Matlock Flood Wall

Closes 1 Jul 2023

Opened 9 Jun 2022

Overview

Following a storm event in February 2022, a 20m section of the flood defence wall in Matlock, Derbyshire collapsed. Following this failure, the town, including the nearby high street, remains vulnerable to flooding. We have secured the necessary capital funding to build a replacement flood wall, which will focus on this section of the wall, extending approximately 5 m either side of the failure zone and potentially extending as far as Matlock bridge.

We are working closely with Derbyshire County Council and Derbyshire Dales District Council, alongside our contractors, Arup and Jackson, to manage the risk of flooding from the River Derwent following the collapse.

    

Timeline of collapse
  

Our response

   

  

We hosted a community drop-in event with our partners on 19th May 2022 to share our plans with the local community. 

Left to right: Julian Gould, Highways Director at Derbyshire County Council, Paul Reeves, Environment Agency Media Spokesperson, Tim Braund, Director of Regulatory Services at Derbyshire Dales District Council, Naomi Doughty, Environment Agency Matlock Wall Project Manager, Sarah Dines, Member of Parliament for Derbyshire Dales, Louise Cresswell, Environment Agency East Midlands Area Director.

Plans moving forward

The project is expected to cost between £3.5m and £5m and will reinstate flood protection to Matlock from river flooding. Enabling work is expected to start in early June which will involve temporary alterations to Matlock Bridge to reinstate two-way traffic for a period. These essential enabling works will then pave the way for the main construction work, which is due to begin in summer and will replace the flood wall behind businesses in Crown Square.
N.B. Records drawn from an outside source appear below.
First-principles data

With GGA-PBE, we obtain for ScGa3C3 (P63/mmc) a length of lattice vector a of 3.391 Å and a c lattice constant of 17.33 Å.

Calculations on Vac(Hf)⁰ in HZO (HfZrO₄) (Cmmm, #65) (supercell size: 24 atoms) with GGA-PBE (remark: doubtful) yield a theoretical maximum gap around the Fermi energy of 3.409 eV.

With PET-OMAD-S (machine-learned potential), we obtain for Ga2NP (P3m1) an E_form of -0.25 eV per atom.

With PBE0+D3(BJ)-ATM, we obtain for NbVO₅ (Cm, #8) a theoretical minimum direct band gap of 4.324 eV.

Calculated properties

We ran RPBE on AlN (space group P6₃mc) (hexagonal wurtzite, tensile loading parallel to [21̄1̄3], cell otherwise free to deform) (remark: not checked against measurements) and found that its engineering strain at the peak of the tensile stress–strain curve is 22.5 %.

When NiAl (space group Pm3̄m) (tensile loading in the [111] direction, uniaxial stress state) is calculated with RPBE (remark: not checked against measurements; in r2SCAN an instability sets in before the peak), the engineering strain at the peak of the tensile stress–strain curve is 25 %.

We ran r2SCAN meta-GGA on MoSi₂ (space group I4/mmm) (C11b, tension ∥ [110], all other σ_ij = 0) (remark: not checked against measurements; in r2SCAN an instability sets in before the peak) and found that its engineering strain at the peak of the tensile stress–strain curve is 22.5 %.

Compound & Space group & Case & Theory & Remark & Vacuum work function [eV] \\
\hline
trigonal Au$_5$CuSn$_6$ & P$\bar{3}$1m & (11$\bar{2}$0) face, 7.4 Å thick & DFT-PBEsol & - & 4.3 \\
orthorhombic ordered CdS$_{0.2}$Se$_{0.8}$ & Immm & (100) face, 5.9 Å thick & DFT-r2SCAN & - & 5.0 \\
monoclinic Fe$_3$Si$_4$ & C2/m & (010) face, 3.6 Å thick & MS1 & - & 4.4 \\
orthorhombic Ti$_2$VSi$_3$ & Amm2 & (010) face, 7.5 Å thick & DFT-r2SCAN & - & 4.5 \\
ZrTiCu & - & (110) slab, ~9 Å thick, outermost Cu replaced by Li & DFT-HSE06 & doubtful & 3.2 \\
monoclinic CoNi$_2$Au$_3$Sn$_6$ & C2/m & (100) face, 12.7 Å thick & DFT-r2SCAN & - & 4.6 \\
orthorhombic AgPS & Pnma & (100) face, 11.8 Å thick & DFT-PBEsol & - & 4.6 \\
Sc5HfN4 & - & (100) film, about 13 Å thick (on the ordered crystal's own axes) & DFT-r2SCAN & - & 2.6 \\
tetragonal ordered MgZr$_{0.5}$Ti$_{0.5}$ & P4mm & (110) face, 10.5 Å thick & r²SCAN+D3(BJ) & - & 3.5 \\
trigonal PdNiIn$_3$ & P$\bar{3}$m1 & (11$\bar{2}$0) face, 8.9 Å thick & HSE12s & - & 4.4 \\
MgPt2Al & I4/mmm & (100) surface, 6.1 Å film & DFT-r2SCAN & - & 4.4 \\
tetragonal ZrAg$_2$ & I4/mmm & (100) face, 7.0 Å thick & DFT (LDA) & - & 3.7 \\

The main construction work is likely to be delivered in multiple phases and our aim is to have the bulk of the engineered solution in place before this winter. We then expect to continue work in stages throughout 2023 so we can make the engineered solution look more aesthetically pleasing and in-keeping with the local character and heritage of Matlock.

See below an approximate programme for the work.

Road closure details

To enable the construction of a replacement flood wall, it’s essential that Matlock Bridge is closed to all traffic (pedestrians, cyclists and vehicles) from 7am on Monday 13 June 2022 until early August 2022. We apologise in advance for any temporary inconvenience caused by the bridge closure.

We’ll be making temporary alterations to Matlock Bridge to allow two-way traffic over the bridge for up to 18 months.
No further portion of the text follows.